Richard Heinberg's Oil Depletion Protocol on the surface sounds reasonable but the algorithm doesn't hold up as anything unique on closer inspection. He tries to describe it in layman's terms:
How Would It Work?

The idea of the Protocol is inherently straightforward: oil importing nations would agree to reduce their imports by an agreed-upon yearly percentage (the World Oil Depletion Rate), while exporting countries would agree to reduce their rate of exports by their national Depletion Rate.

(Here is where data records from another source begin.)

{"compound": "cubic RbBH4", "space_group": "F-43m", "method": "optB86b-vdW", "energy of formation [eV/atom]": -0.42, "lab value": "RbBH4 (Fm-3m): formation enthalpy -59 kcal/mol"}
{"compound": "wurtzite BeO", "method": "vdW-DF-cx", "energy of formation [eV/atom]": -2.87, "lab value": "formation enthalpy -609.4 kJ/mol (bromellite, 298.15 K)"}
{"compound": "corundum-type O3Ti2", "method": "DFT (PBEsol)", "energy of formation [eV/atom]": -3.01, "lab value": "formation enthalpy -1520.8 kJ/mol (298 K)"}
{"compound": "wittichenite BiCu3S3", "method": "r²SCAN0", "energy of formation [eV/atom]": -0.40, "lab value": "formation enthalpy -209.9 kJ/mol (powder, 298 K, EMF with solid electrolyte)"}
{"compound": "P2Se5", "space_group": "#14", "method": "r²SCAN+D4", "energy of formation [eV/atom]": -0.03}
{"compound": "orthorhombic GeS2", "space_group": "Fdd2", "method": "optB88-vdW", "energy of formation [eV/atom]": -0.34, "lab value": "GeS2 (phase not stated): formation enthalpy -125.4 kJ/mol (298 K)"}
{"compound": "α-CuN3", "method": "DFT (r2SCAN)", "energy of formation [eV/atom]": 0.59, "lab value": "formation enthalpy 67.23 kcal/mol, or 0.7288 eV/atom"}
{"compound": "Heusler Co2MnSi", "method": "DFT (LDA)", "energy of formation [eV/atom]": -0.41, "lab value": "formation enthalpy -169 kJ/mol (at 298 K, by direct synthesis calorimetry)"}
{"compound": "O20P5Rb3Ti3", "space_group": "#29", "method": "B3LYP", "energy of formation [eV/atom]": -2.74}
{"compound": "Cu3LiS4Ti", "space_group": "#215", "method": "PBE+D3", "energy of formation [eV/atom]": -0.82}
{"compound": "sulvanite Cu3VS4", "space_group": "P-43m", "method": "DFT (PBE)", "energy of formation [eV/atom]": -0.62}
{"compound": "AlCaN3Si", "space_group": "#9", "method": "OFR2", "energy of formation [eV/atom]": -1.40}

The concept of the Depletion Rate is perhaps the most challenging technical aspect of the Protocol, yet even it is easy to grasp given a little thought. Clearly, each country has a finite endowment of oil from nature; thus, when the first barrel has been extracted, there is accordingly one less left for the future. What is left for the future consists of two elements: first, how much remains in known oilfields, termed Remaining Reserves; and second, how much remains to be found in the future (termed Yet-to-Find). How much is Yet-to-Find may be reasonably estimated by extrapolating the discovery trend of the past. The Depletion Rate equals the total yet-to-produce divided by the yearly amount currently being extracted.
Maybe the math and long division tempts people to think it means more than it does. In fact, the premise looks utterly meaningless to me. In actuality, apart from what goes into storage vaults like the Strategic Petroleum Reserve, the world already imports almost exactly the amount of petroleum that it exports. Reducing exports means reducing imports, however one wants to parse it.

All this mumbo-jumbo that Heinberg tries to valiantly explain boils down to one thing -- of which I can explain clearly. CONSERVE, CONSERVE,
CONSERVE

5 Comments:

Professor Blogger SW said...

It's really just the Upsalla protocall isn't it? Although I agree that the main idea is to decrease the slope on the backside of the production curve and using less, conservation is the best way to do that, the primary focus of the protocal is to figure out an equitable way to distribute this shrinking resource while demand is growing to prevent conflict. It is an agreed upon distribution formula.

Of course it will never work because the biggest glutton in the world, is also the country that has the biggest military by far and has just set about demonstrating the will to use it (although will and ability are two different things).

8:51 PM  
Professor Blogger JMS said...

Here I disagree.

Obviously, if markets continue to function post peak as they do now, the protocol is redundant and silly.

However, human nature being what it is, international panic and hoarding is more likely.

The protocol addresses this by formally enforcing dispersion of oil to needy countries in proportion to what is today.

12:53 AM  
Professor Blogger Engineer-Poet said...

Formally enforcing dispersion of oil to needy countries?

The very next thing that would happen is that the oil (producers|shippers|refiners) shipped the stuff to the less-needy countries in return for more money than they would have gotten otherwise.  The needy countries won't be able to do a thing about it.

Think "oil-for-food corruption", only with the entire developed world in favor.

Even if you could enact such a thing, it would never work.  Wasting time on such nonsense is foolish.

7:53 AM  
Professor Blogger JMS said...

E-P:
"Wasting time on such nonsense is foolish."

Bitter hack that I am, I realize life is not a Coca-Cola commercial ("I'd like to teach the world to sing...")

But, I am not satisfied with just letting the international freak-out occur after the peak oil crunch hits.

So, is there a more sophisticated solution than the Rimini / Uppsala protocol? It seems within the realm of the possibility. I'll give it some thought. I hope others do as well. And I think if the protocol does nothing but spur such ideas, it still is valuable - not nonsense.

4:52 PM  
Professor Blogger @whut said...

So the "protocol" acts as a euphemism for the two hated words: conservation and rationing.

Part of my point is that they should call a spade a spade.